## REQUIRED WORK
Retype, exactly as they appear below, the lines between the line holding "1.668 eV | - |" and the line holding "atom 1.077 % | - |", both ends included.

## DATA FOR ANALYSIS
Start of Block
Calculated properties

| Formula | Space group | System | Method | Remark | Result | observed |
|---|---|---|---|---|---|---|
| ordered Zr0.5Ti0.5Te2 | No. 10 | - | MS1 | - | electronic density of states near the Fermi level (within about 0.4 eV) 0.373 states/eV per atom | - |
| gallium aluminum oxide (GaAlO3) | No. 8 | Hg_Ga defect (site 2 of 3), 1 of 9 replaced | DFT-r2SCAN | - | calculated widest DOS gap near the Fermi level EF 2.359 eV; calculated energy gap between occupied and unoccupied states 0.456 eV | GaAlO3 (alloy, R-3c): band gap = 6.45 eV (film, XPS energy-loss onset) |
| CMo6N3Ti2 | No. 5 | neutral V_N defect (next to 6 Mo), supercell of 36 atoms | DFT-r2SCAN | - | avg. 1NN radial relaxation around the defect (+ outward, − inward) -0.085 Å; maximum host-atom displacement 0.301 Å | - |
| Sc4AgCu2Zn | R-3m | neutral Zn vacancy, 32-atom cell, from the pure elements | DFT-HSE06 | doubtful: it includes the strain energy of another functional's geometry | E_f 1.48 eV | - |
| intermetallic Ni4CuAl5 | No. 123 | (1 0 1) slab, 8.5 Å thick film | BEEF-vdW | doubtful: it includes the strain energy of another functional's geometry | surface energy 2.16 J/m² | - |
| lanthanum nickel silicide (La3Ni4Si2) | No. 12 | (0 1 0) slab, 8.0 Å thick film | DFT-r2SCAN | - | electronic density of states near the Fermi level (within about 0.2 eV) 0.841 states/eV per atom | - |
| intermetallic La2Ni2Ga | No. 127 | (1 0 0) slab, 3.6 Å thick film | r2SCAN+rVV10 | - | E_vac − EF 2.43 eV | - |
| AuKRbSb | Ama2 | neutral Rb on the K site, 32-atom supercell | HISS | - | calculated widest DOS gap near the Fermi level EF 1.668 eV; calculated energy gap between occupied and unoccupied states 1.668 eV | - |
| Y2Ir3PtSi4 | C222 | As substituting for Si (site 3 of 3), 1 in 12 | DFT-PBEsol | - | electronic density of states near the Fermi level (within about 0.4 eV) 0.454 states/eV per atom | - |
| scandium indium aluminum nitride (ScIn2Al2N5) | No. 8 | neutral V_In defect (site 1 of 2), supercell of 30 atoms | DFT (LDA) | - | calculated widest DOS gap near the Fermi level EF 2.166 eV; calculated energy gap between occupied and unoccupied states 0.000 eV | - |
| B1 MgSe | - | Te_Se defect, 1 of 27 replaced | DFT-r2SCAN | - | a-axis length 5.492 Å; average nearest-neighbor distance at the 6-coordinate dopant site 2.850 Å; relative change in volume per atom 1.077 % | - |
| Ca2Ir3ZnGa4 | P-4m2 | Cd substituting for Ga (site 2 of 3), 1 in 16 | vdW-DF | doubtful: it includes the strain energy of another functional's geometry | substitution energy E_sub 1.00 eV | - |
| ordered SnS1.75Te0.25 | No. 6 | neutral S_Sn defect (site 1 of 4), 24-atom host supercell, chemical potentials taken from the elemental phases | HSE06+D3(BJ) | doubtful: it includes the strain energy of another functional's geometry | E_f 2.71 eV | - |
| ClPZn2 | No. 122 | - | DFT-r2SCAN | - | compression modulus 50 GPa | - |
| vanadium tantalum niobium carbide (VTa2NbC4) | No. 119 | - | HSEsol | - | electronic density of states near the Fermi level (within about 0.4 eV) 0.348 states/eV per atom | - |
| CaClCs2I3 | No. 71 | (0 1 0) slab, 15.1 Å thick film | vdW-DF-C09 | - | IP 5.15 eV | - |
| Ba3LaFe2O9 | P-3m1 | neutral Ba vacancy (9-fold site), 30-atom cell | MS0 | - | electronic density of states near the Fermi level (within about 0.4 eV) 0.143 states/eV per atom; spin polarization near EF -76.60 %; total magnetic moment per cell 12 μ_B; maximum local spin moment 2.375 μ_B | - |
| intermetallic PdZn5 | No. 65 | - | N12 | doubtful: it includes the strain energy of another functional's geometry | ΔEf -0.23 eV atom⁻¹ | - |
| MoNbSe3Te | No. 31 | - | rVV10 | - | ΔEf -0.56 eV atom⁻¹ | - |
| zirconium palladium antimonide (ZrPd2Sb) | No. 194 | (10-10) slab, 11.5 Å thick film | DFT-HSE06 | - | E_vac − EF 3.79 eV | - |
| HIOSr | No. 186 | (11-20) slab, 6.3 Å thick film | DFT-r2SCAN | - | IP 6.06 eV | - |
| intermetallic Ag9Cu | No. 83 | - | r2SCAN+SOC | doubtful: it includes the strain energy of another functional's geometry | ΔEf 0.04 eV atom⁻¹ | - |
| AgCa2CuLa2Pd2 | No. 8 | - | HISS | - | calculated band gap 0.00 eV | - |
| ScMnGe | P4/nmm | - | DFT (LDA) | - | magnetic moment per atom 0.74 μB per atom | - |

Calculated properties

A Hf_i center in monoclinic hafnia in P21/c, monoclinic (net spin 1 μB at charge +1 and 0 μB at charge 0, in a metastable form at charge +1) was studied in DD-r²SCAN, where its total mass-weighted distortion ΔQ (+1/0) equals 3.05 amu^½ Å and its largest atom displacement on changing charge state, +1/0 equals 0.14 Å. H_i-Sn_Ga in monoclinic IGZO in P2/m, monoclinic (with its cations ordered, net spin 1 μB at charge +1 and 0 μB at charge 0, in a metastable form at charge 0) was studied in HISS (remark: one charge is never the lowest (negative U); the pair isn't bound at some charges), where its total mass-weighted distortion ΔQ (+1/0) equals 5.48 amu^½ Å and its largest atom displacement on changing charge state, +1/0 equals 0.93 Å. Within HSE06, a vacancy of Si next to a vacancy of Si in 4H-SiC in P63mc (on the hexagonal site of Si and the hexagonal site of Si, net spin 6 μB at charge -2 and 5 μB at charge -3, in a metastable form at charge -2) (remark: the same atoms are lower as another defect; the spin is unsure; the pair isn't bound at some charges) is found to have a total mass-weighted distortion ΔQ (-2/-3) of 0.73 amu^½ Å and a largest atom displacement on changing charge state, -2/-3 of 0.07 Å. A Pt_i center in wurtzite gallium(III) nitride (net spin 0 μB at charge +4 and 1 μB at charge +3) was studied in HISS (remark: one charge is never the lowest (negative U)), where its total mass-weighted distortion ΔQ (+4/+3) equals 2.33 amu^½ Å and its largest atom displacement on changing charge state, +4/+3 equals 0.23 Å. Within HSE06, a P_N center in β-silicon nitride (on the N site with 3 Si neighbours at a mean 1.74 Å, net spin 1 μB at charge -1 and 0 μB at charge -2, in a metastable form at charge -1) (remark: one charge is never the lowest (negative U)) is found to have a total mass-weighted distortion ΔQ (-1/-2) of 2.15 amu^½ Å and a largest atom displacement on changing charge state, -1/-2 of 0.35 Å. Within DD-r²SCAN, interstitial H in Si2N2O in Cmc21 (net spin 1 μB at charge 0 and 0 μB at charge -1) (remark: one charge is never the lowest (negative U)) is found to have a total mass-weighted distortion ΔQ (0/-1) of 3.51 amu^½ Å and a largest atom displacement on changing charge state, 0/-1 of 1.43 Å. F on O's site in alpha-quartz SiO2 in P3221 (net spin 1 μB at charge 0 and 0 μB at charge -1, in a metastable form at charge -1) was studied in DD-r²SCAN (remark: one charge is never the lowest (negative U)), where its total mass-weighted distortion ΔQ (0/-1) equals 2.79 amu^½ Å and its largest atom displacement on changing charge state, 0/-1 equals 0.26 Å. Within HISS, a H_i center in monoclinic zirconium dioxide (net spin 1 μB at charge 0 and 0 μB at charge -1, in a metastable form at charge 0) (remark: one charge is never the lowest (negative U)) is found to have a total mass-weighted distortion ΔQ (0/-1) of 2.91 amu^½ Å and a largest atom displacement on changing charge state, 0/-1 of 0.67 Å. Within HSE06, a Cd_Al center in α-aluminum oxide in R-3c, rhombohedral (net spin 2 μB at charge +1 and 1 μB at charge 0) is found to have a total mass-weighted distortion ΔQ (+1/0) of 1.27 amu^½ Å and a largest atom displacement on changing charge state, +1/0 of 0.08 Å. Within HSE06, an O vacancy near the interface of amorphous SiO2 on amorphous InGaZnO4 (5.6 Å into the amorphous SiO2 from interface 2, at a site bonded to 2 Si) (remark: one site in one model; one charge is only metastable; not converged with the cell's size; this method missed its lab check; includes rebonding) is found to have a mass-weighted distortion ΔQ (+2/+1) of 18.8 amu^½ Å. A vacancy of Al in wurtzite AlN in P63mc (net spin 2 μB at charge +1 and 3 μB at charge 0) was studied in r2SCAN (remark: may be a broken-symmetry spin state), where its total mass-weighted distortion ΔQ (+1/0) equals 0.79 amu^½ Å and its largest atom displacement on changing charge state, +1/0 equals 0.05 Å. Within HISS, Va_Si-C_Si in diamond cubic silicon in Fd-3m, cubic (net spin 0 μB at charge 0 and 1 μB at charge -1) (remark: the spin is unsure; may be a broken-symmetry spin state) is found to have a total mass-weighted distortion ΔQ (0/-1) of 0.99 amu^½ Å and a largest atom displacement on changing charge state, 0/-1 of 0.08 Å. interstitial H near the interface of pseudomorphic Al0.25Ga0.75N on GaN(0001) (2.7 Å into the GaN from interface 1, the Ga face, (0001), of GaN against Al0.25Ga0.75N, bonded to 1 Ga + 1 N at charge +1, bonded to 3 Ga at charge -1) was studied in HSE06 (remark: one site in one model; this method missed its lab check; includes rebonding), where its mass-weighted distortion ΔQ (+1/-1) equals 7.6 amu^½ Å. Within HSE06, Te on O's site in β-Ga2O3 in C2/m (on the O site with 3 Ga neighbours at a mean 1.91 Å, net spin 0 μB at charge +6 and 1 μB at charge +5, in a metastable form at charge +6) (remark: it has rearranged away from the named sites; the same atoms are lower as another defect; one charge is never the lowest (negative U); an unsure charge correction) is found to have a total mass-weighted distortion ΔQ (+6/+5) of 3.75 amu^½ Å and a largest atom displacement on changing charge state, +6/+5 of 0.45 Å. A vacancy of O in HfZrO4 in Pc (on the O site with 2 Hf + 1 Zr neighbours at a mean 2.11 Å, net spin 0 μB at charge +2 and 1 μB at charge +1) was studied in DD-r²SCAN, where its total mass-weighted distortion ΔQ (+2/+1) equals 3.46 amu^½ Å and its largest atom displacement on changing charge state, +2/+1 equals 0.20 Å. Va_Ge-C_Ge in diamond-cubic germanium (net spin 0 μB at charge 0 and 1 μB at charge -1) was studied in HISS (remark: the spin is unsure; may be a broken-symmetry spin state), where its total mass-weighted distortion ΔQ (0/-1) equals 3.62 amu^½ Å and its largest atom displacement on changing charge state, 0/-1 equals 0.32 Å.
End of Block
## COMPLETED TASK
| AuKRbSb | Ama2 | neutral Rb on the K site, 32-atom supercell | HISS | - | calculated widest DOS gap near the Fermi level EF 1.668 eV; calculated energy gap between occupied and unoccupied states 1.668 eV | - |
| Y2Ir3PtSi4 | C222 | As substituting for Si (site 3 of 3), 1 in 12 | DFT-PBEsol | - | electronic density of states near the Fermi level (within about 0.4 eV) 0.454 states/eV per atom | - |
| scandium indium aluminum nitride (ScIn2Al2N5) | No. 8 | neutral V_In defect (site 1 of 2), supercell of 30 atoms | DFT (LDA) | - | calculated widest DOS gap near the Fermi level EF 2.166 eV; calculated energy gap between occupied and unoccupied states 0.000 eV | - |
| B1 MgSe | - | Te_Se defect, 1 of 27 replaced | DFT-r2SCAN | - | a-axis length 5.492 Å; average nearest-neighbor distance at the 6-coordinate dopant site 2.850 Å; relative change in volume per atom 1.077 % | - |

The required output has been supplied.